I hope you enjoyed Half-Off Candy Day yesterday, and any other holidays you recognize this week.
I’m currently reading Refusing Compulsory Sexuality: A Black Asexual Lens on Our Sex-Obsessed Culture by Sherronda J. Brown, which although it hasn’t been a quick read, it is full of facts and perspectives often missing from conversations about the queer community. I highly recommend checking it out!
Heartstopper Glass Cup Set by PattikosCreations
Since I’m talking about queer comics in this newsletter, it seemed like a good time to highlight some Heartstopper goodies. There are so many adorable options on Etsy to choose from, though! I couldn’t resist these glass cups with matching boba straws. $32+
And Other Mistakes by Erika Turner (Sapphic YA Contemporary)
Aaliyah is a track star who hasn’t managed to successfully run from her problems. She was outed to her religious mother, and kissing her best friend turned out to be a mistake. Now, she’s trying to rebuild after everything fell apart — but the cute new girl on the team adds another complication.
Always the Almost by Edward Underhill (Queer Trans YA Contemporary)

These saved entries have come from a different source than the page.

Computed values

* Ca2MgN2 [Cmc21]: r²SCAN+rVV10 magnetization M 0.00 Bohr magnetons per atom
* CrB-type CaSi: r²SCAN+rVV10 volume 23.5 Å³/atom; vs measured: volume = 24.22 Å³/atom (diffraction)
* orthorhombic VOF [Pmn21]: r²SCAN+U volume 11.0 Å³/atom
* trigonal LaBi2Te3I3 [P31m]: HSE06+D3 calculated minimum direct band gap 2.46 eV, density 6.50 g cm⁻³, E_compound − E_competing phases 119 meV atom⁻¹
* orthorhombic ZrOF2·2H2O [Pnnm]: r²SCAN+rVV10 (remark: without LO-TO splitting) maximum zone-center phonon frequency (no LO-TO splitting) 3397 cm⁻¹
* monoclinic K2Tl2SiTe4 [C2/c]: r²SCAN+rVV10 calculated minimum direct band gap 1.75 eV
* orthorhombic PtSnS [Pca21]: r2SCAN density 9.82 g cm⁻³, E_compound − E_competing phases -106 meV atom⁻¹, cohesive energy per atom 4.63 eV atom⁻¹; vs measured: PtSnS (orthorhombic): density = 10.06 g/cm³ (X-ray density)
* TlCuO [Cmcm]: HSE06 heat of formation -0.44 eV atom⁻¹
* PdBe2 [I4/mmm]: r2SCAN magnetization M 0.00 Bohr magnetons per atom
* CrB-type VB [Cmcm]: r2SCAN ρ_ph(300 K) along the best-conducting direction (r2SCAN) 8.86 uOhm cm, resistivity anisotropy ρ_max/ρ_min (r2SCAN) 1.53, resistivity due to phonon scattering at 77 K, calculated with Ziman's formula 0.36 uOhm cm, r2SCAN relative temperature coefficient of the electron-phonon resistivity, d(ln ρ)/dT, at 300 K 0.49 % per K, r2SCAN Drude scattering time τ at 300 K 28.1 fs, r2SCAN plasma frequency 4.15 eV
* trigonal Li2Ti2CO2 [P-3m1]: r2SCAN volume 9.2 Å³/atom
* trigonal Li2BeSbH [P3m1]: HSE06 heat of formation -0.31 eV atom⁻¹
* rhombohedral KLa5Ti5O18 [R3]: r2SCAN bulk modulus K 170 GPa
* trigonal PbNb2O6 [P-3]: r²SCAN+rVV10 magnetization M 0.00 Bohr magnetons per atom
* Na3Al(PO4)2 [P-4c2]: r2SCAN optical dielectric constant 2.16
* tetragonal BaOs2As2 [I4/mmm]: PBEsol volume 20.9 Å³/atom
* cubic Cu3TaPdTe4 [P-43m], temperature: 300, bands: hse06, carriers: electrons, doping: 19: strained cells' levels (r²SCAN, without spin-orbit coupling) conduction-band deformation potential 2.3 eV
* B1 MgSe: HSE06 calculated energy band gap 2.67 eV; vs measured: MgSe (zincblende, F-43m): band gap = 4.0 eV
* cubic TcPoS [F-43m]: r2SCAN heat of formation -0.51 eV atom⁻¹
* tetragonal Li9Cu5Si5 [I-4]: r²SCAN, for the best-conducting or the mean polarisation energy of the lowest-lying plasmon mode for the most conducting or the mean polarization 2.65 eV
* NaInS2 [R-3m]: HSE06+D3 heat of formation -1.10 eV atom⁻¹
* trigonal BaMg2P2 [P-3m1]: DD-r²SCANH with spin-orbit coupling smallest vertical gap relative to the band gap E_g, both from DD-r2SCANH 0.66 eV
* tetragonal YbCu2Ge2 [I4/mmm]: the free ion's multiplets μ_eff (free f ion, 300 K) 4.5 μB
* trigonal Si35BC35N [P31m]: r2SCAN volume 10.2 Å³/atom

Calculated properties

| Crystal | Space group | Method | Result |
|---|---|---|---|
| hexagonal TbHCl2 | P6_3/mmc, No. 194 | rev-vdW-DF2 | density 4.89 g/cm^3; E_hull (compound itself excluded from the hull) -38 meV atom⁻¹ |
| trigonal Sn2Rb3HO3 | P-3m1, No. 164 | HSE06 | computed minimum vertical gap between the valence and conduction bands 2.54 eV |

Crystal  Functional  Remark  Result
amorphous 86.4TiO<sub>2</sub>-13.6La<sub>2</sub>O<sub>3</sub> (mol%)  r²SCAN+rVV10  a learned potential made the glass  harmonic phonon specific heat at 500 K 0.641 kJ/(kg K); harmonic phonon specific heat at 600 K 0.664 kJ/(kg K)
amorphous Fe<sub>75</sub>P<sub>18</sub>W<sub>7</sub>  r²SCAN  a learned potential made the glass  harmonic phonon specific heat at 100 K 0.216 kJ/(kg K); harmonic phonon specific heat at 150 K 0.295 kJ/(kg K); harmonic phonon specific heat at 200 K 0.337 kJ/(kg K); harmonic phonon specific heat at 250 K 0.361 kJ/(kg K); harmonic phonon specific heat at 300 K 0.376 kJ/(kg K); harmonic phonon specific heat at 400 K 0.391 kJ/(kg K)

formula, symmetry, functional, "energy of mixing ΔE_mix (reference states: Fr3HF2 and Fr3HBr2, both in space group P-3m1) [meV/atom]"
Fr6H2Br3F, Cm, hybrid DFT (HSE06), 22.11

Simulation summary

| Formula | Symmetry | System | Theory | Remark | Result | expt. |
|---|---|---|---|---|---|---|
| Mg4GeSe3S2 | Cm | - | PBEsol | - | calculated VBM–CBM gap 1.08 eV | - |
| triclinic ordered Al0.75Ga0.25Se2 | P1 | - | r²SCAN+D3(BJ) | - | effective mass of electrons 0.33 m_e | - |
| hexagonal BiCuSn | P63mc | at a pressure of 1 GPa | WC | - | cell volume per atom 23.6 Å3/atom | - |
| trigonal Co2Ge2Si | P-3m1 | constrained to the Co2GaGe2 lattice | SevenNet-l3i5 (machine-learned potential) | - | minimum optical phonon frequency ω_min at the Γ point (imaginary modes negative) 52.13 cm-1 | - |
| tetragonal CuInO3SSr2 | P4/nmm | (001) biaxial strain, ε = +0.8% | r2SCAN | - | minimum optical phonon frequency ω_min at the Γ point (imaginary modes negative) -49.49 cm-1 | - |
| monoclinic AlInO6Sc2 | P21/c | - | HSE06 | - | average distance from Al to its 6 nearest neighbors 1.920 Å; average distance from In to its 6 nearest neighbors 2.148 Å | - |
| 2Ha-Se2Ta | - | +1.6% axial strain in the [1-100] direction | HSE06+D3(BJ) | - | calculated VBM–CBM gap 0.00 eV | unstrained Se2Ta (2H, P63/mmc): band gap 0 eV (a metal, no gap) |
| tetragonal ordered AlP0.75As0.25 | I-42m | +2.4% strain along [001], no Poisson relaxation | GFN1-xTB (tight binding) | - | elastic strain energy 3.792 meV per atom; uniaxial stress (+ tensile, − compressive) 2.324 GPa | - |
| hexagonal B6TaTi2 | P6/mmm | - | MACE-MPA-0 (machine-learned potential) | - | cell volume per atom 8.8 Å3/atom | - |
| tetragonal AlCuHg2S4 | I-4 | - | PBEsol | without LO-TO splitting | highest optical phonon frequency at Γ 427 cm-1 | - |
| orthorhombic In2N3Sc | Imm2 | - | LDA | - | calculated minimum direct energy gap 1.162 eV | - |
| ZnRh2Ga | Fm-3m | - | r2SCAN | without LO-TO splitting | highest optical phonon frequency at Γ 219 cm-1 | - |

Miles is a trans teen pianist who has two goals: win regionals and win back his ex-boyfriend, Shane. But Shane broke up with him weeks after Miles came out as trans, and now he’s ignoring him. Even his music isn’t an escape: his piano teacher keeps telling him he’s playing like he doesn’t know who he is. But then Eric shows up, and their fake dating scheme is quickly dropping the “fake” part. Maybe Eric is right, and the person Miles really needs to prove himself to is…himself.
Planning Perfect by Haley Neil (F/F Asexual YA Contemporary)
The Pledge by Cale Dietrich (Queer YA Thriller)
Juniper Harvey and the Vanishing Kingdom by Nina Varela (Sapphic Middle Grade Fantasy)
For more new releases, check out our New Books newsletter!
I’ve returned to the 2023 Read Harder Challenge for inspiration, and today I’m giving recs for task #8: Read a graphic novel/comic/manga if you haven’t before; or read one that is a different genre than you normally read.
How Do We Relationship? Vol. 1 by Tamifull
If you haven’t read manga before, a) I highly recommend giving it a try, and b) I think this is a great series to start with. It follows Miwa and Saeko, two queer college students who, after bemoaning the difficulty of finding other queer women, decide to start dating each other in a relationship of convenience. There are some fascinating conversations about romance and sex in this series, and in subsequent volumes, it goes in a direction I wasn’t expecting. It’s a little messy, but always interesting.
Fine: A Comic About Gender by Rhea Ewing
There’s a good chance you haven’t read a comic like this before, because it’s basically a documentary in comic form. Rhea Ewing interviews a ton of different people about their relationship to gender, and along the way, they discuss their own journey to coming out as nonbinary.